105 posts in 727 days


#8 posted 04-04-2014 05:37 PM

Matt – sorry to hear of your sliced fingers; I did the same thing the very first time I adjusted the knives on this jointer. Since then:

- I use a wrench with a longer handle than the Grizzly-supplied item.
- I stop the tightening stroke at the end of the upward travel of the wrench handle (before it turns downward with my knuckles aiming toward the blades),

I guess the worst part of the damage was to my pride, but it took a good while to stop the bleeding.

By the way, another PIA – wow – there is barely sufficient room to place the head of the wrench in the slot between the gibbs and the cutterhead.

View Matt Przybylski's profile

Matt Przybylski

468 posts in 1126 days


#9 posted 04-04-2014 06:46 PM

Yeah, i was being careless as it was already 10PM and I had gotten frustrated by the table parallelism stuff (doesn’t every injury story start like this? :)

I’m going to be much more careful in the future, I forgot how sharp jointer knives really are apparently. It just stung initially but then didn’t hurt as it’s such a clean cut.

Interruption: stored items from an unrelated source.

DFT results

We ran r2SCAN+rVV10 on the (001) surface plane of Ba3NiScGeO4 in P4/nmm, no. 129 (no spin) and found that its specific surface energy is 0.61 J/m2.
We ran DFT-r2SCAN on the (100) surface plane of LiGaO2 in Fd-3m, no. 227 and found that its specific surface energy is 0.90 J/m2.
When the (132) surface plane of Ni3GaGe2Si3 in Imm2, no. 44 (no spin) is calculated with DFT-r2SCAN, the specific surface energy is 1.20 J/m2.
When the (110) surface plane of Ni4IrPd3 in P4/mmm, no. 123 is calculated with DFT-r2SCAN, the specific surface energy is 2.09 J/m2.
When the (331) surface plane of HfGe53 in F-43m, no. 216 is calculated with DFT-r2SCAN (remark: may be polar), the specific surface energy is 1.14 J/m2.
We ran r2SCAN+rVV10 on the (10-12) surface of Nb(SeO3)F3 in P3 and found that its specific surface energy is 0.43 J/m2.
We ran DFT-r2SCAN on the (11-22) surface plane of ZnTiN2 in P3m1, no. 156 and found that its specific surface energy is 1.67 J/m2.
When the (0001) surface of Cu2S3 in P-3m1 is calculated with DFT-r2SCAN (remark: perhaps lowered by a distortion), the specific surface energy is 0.13 J/m2.
We ran DFT-r2SCAN on the (001) surface plane of CaYNiGa3 in Pmmn, no. 59 (no spin) and found that its specific surface energy is 0.51 J/m2.
When the (001) surface of Zr8O3N2 in C2/m is calculated with DFT-r2SCAN, the specific surface energy is 1.78 J/m2.
We ran DFT-r2SCAN on the (103) surface of Pt3Sb in I4/mmm and found that its specific surface energy is 0.96 J/m2.
We ran r2SCAN+rVV10 on the (110) surface plane of VO(AsO4) in P2_1/c, no. 14 and found that its specific surface energy is 0.63 J/m2.
We ran DFT-r2SCAN on the (101) surface of Cs4Ta3VN8 in P-4 and found that its specific surface energy is 1.26 J/m2.
When the (112) surface plane of kesterite-type Cu2CdSnS4 is calculated with r2SCAN+rVV10 (remark: may be polar), the specific surface energy is 0.64 J/m2.
When the (21-30) surface plane of NiAs-type AlAs is calculated with DFT-r2SCAN, the specific surface energy is 0.59 J/m2.
When the (120) surface plane of Sr4Ti4O11 in Amm2, no. 38 is calculated with DFT-r2SCAN, the specific surface energy is 1.20 J/m2.
We ran DFT-r2SCAN on the (100) surface plane of BaCu3PaSe5 in C2/m, no. 12 (remark: may be polar) and found that its specific surface energy is 0.41 J/m2.
We ran DFT-r2SCAN on the (001) surface plane of Nb11VSi11B in Amm2, no. 38 and found that its specific surface energy is 1.74 J/m2.
We ran DFT-r2SCAN on the (331) surface plane of RhAlGe in F-43m, no. 216 and found that its specific surface energy is 1.27 J/m2.
We ran DFT-r2SCAN on the (100) surface plane of Ag24PdS7Br8 in P-1, no. 2 (remark: perhaps lowered by a distortion) and found that its specific surface energy is 0.15 J/m2.
When the (118) surface plane of Al5GeP4 in I-4m2, no. 119 is calculated with DFT-PBEsol, the specific surface energy is 0.95 J/m2.
When the (10-12) surface plane of Pm2Cd3F12 in P-3, no. 147 is calculated with r2SCAN+rVV10, the specific surface energy is 0.94 J/m2.
We ran DFT-r2SCAN on the (310) surface plane of Ag24TaO4(PO4)7 in I23, no. 197 (remark: perhaps lowered by a distortion) and found that its specific surface energy is 0.58 J/m2.
We ran DFT-r2SCAN on the (107) surface plane of ZrZnGa2 in I4/mmm, no. 139 and found that its specific surface energy is 1.43 J/m2.
We ran r2SCAN+rVV10 on the (011) surface plane of Li2MgSnSe4 in Aem2, no. 39 and found that its specific surface energy is 0.65 J/m2.
When the (107) surface plane of Y3Ni8Ge8 in I4/mmm, no. 139 (no spin) is calculated with DFT-r2SCAN, the specific surface energy is 1.27 J/m2.
We ran r2SCAN+rVV10 on the (101) surface plane of B2AsP in I-42d, no. 122 (remark: may be polar) and found that its specific surface energy is 2.21 J/m2.
When the (10-10) surface plane of PbBAsO5 in P3_1, no. 144 is calculated with DFT-r2SCAN, the specific surface energy is 0.42 J/m2.
We ran DFT-r2SCAN on the (11-23) surface plane of Al3Si2C2N3 in R3m, no. 160 (remark: may be polar) and found that its specific surface energy is 3.04 J/m2.
When the (112) surface plane of HgBeTe2 in P-4m2, no. 115 is calculated with r2SCAN+rVV10, the specific surface energy is 0.33 J/m2.
When the (211) surface plane of Ta3Ir4Al2Sb3 in P-42m, no. 111 is calculated with r2SCAN+rVV10 (remark: may be polar), the specific surface energy is 2.16 J/m2.
We ran r2SCAN+rVV10 on the (321) surface of Rh2Pd2ZnIn3 in Pn-3m and found that its specific surface energy is 1.46 J/m2.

It’s healing now, drying out and scabbing, and luckily it wasn’t in a joint location but rather by my cuticle and on the side of my thumb so I kind of lucked out there. It hurts a bit but nothing I can’t deal with. And yes, it definitely took a long time to stop the bleeding, I went through a few bandages/gloves/etc and my wife kept insisting I go to get stitches but I didn’t really feel the need as it was a pretty clean cut and not gaping wide open.

There are quite a few things on this jointer that are kind of a PITA, to be honest, but I suppose for the price it’s to be expected.

-- Matt, Illinois, http://www.reintroducing.com

View Matt Przybylski's profile

Matt Przybylski

468 posts in 1126 days


#10 posted 04-04-2014 08:26 PM

Quick update because I think it’s definitely worth noting here: I just received a call from a Grizzly rep (apologies but I already forgot your name :\) who had seen this topic and wanted to follow up to see if there was anything they could do to help. We talked about this thread and he agreed to give the outfeed adjustment a try.

Honestly, I was quite (pleasantly) surprised that they called me and really appreciate the extra effort they are making to help out. I purchased the jointer in July of 2012 apparently so I’m well over my one year and they’re still offering to help which is definitely better customer service than a lot of companies can say they offer, even directly after a tool purchase.

I also have a bandsaw from Grizzly (the G0555LX or whatever that model is) and I’m pretty happy with it as well but I need to tune that tool also as again, I set it up a while ago before I considered machine setup to be super critical (as I do now). For a while I thought that it was just Grizzly and the quality of their tools being subpar and I had thought to myself that I wouldn’t buy another tool from them. However, after realizing it’s just my setup abilities that were lacking (the tools I’ve recently set up are spot on, like my new SawStop 3HP PCS which is extremely accurate and DID have a bit of adjusting to do to get there) and considering this episode of receiving a call after seeing this topic which was quite unexpected, my respect level for the company just went up a whole lot and I will definitely consider purchasing future tools from them.

It really is the little things that count and sometimes I don’t think companies realize how doing these little things effects their customers and their views of the company. So if you’re reading this guy who called me, thanks a lot and you’ve made a customer for life.